6 keyed whistle

I used the head from the A Susato I won from Beth on a keyed piccolo body and this is what it looks like.

And have you played it? How does it sound? Looks good, at any rate.

JessieK posted something like that awhile back. I think the title was, “Whiccolo or Pistle?”

Best wishes,
Jerry

I believe JessieD’s was a boehm piccolo body, this one is some old German granola wood eBay find.

Yes, Nano, I’ve played it. Unfortunately, I did 2 of the pads myself so it’s leaky, and my fingers are kind of clumsy with all those keys. I think it’s out of tune, but I’m not sure because it squawks alot.

Cran, it’s easy to re-seat the pads if you installed them with the proper stuff. Just gently warm the metal behind the pad with an alcohol lamp, and when it loosens, let it seat on the instrument, then add just a tiny bit of pressure to align it.
Cheers, :smiley:
serp

Cool! Yeah, the tuning usually gets weird when you combine instruments.

Wonky tuning might be due to the distance of the ramp’s blade from the uppermost tonehole, I’m thinking. I think that a piccolo’s embouchure hole would be closer (referring to mental images of standard simple-system flutes). Don’t know the ratios, but maybe the Fute-O-Mat thingy, which I haven’t checked out, would be of some help here.

And I wager that the tweaks will continue. :wink:

Mabey sometime down the road I’ll (try to) make a PVC whistle head that fits it properly, but for now it’ll just have to be squawky and out of tune. :stuck_out_tongue:

The Susato still plays fine with the Sustato head. Go figure. :slight_smile:

I have an old 4-key piccolo in D, I suspect German-made, which came as a set with its flageolet (= whistle) head. Though the B-flat key is unconvenient in vertical position (it’s for a fifer’s thumb position), the materials used, and resp. conditions seem to indicate it was made as a set from the start, and by the same unknown maker.

The flute hole center is at the same distance to the body than the whistle blade edge.

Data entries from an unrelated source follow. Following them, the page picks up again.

DFT results

tetragonal caustic soda (No. 129) was studied in rev-vdW-DF2, where its net magnetization equals 0.00 μB/atom.
Within r2SCAN, monoclinic NbOBrCl (No. 5) is found to have a heat of formation of -1.93 eV per atom.
Within r2SCAN, orthorhombic CaSbS2Br (No. 62) is found to have a theoretical density of 3.93 g/cm³, a decomposition energy (negative if stable) of 32 meV per atom and a cohesive energy of the solid of 3.68 eV per atom.
GaThSbO6 (P312) was studied in BEEF-vdW, where its cell volume per atom equals 13.4 Å^3/atom.
tetragonal KNa2BN2 (No. 139) was studied in r2SCAN+rVV10, where its cell volume per atom equals 14.9 Å^3/atom.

I acctually found a real 6-keyed whistle at the local music store. I think at least it was the real thing cause the head looked very original. The body looks almost exactly the same as cranberrys but it has a head of the same type of wood, and a flute-style tuningslide. Because wood darkens with age and the head and body has the same colour I belive that they are of the same age, wich is very old. I think it’s made of cocus and it play’s nice, in tune with itself. I haven’t checked it on a tuner tough, and furthermore it still belongs to the store. It’s not really for sale, but the owner of the store said that he would think about selling it. If I get it, I’ll try to post a few pic’s of it later.

Cheers

Cranberry,

You need a headjoint that matches the diameter of the bore near the point where it couples.

I’m building a prototype of a 5-key chromatic high-d, three key-mounts finished - two to go.

A few months ago, I had this cheap Piccolo from Pakistan or India via Ebay and I decided to make whistle mouthpiece for it.

Well it’s done, it turned out well. In fact it functions as a high-D. I corrected a few tuning problems.
In fact, it functions better as whistle than it did as a piccolo. I did change the the threaded tenon to cork also to improve on it. Strange, it was horrible as flute but it turned out to be a good whistle.

It required an additional piece of telescoping tubing placed inside the headjoint to get the octaves to line up properly. The tuning was really strange until I did that.

So it was $30 + nearly $15 for shipping. A few dollars worth of brass and delrin and I now have a Chromatic High-D whistle.

I haven’t finished the one I’m building from scratch yet. Too many things going on.

The body looks similar to the one Cranberry was working on.

Does anyone want measurements for the mouthpiece?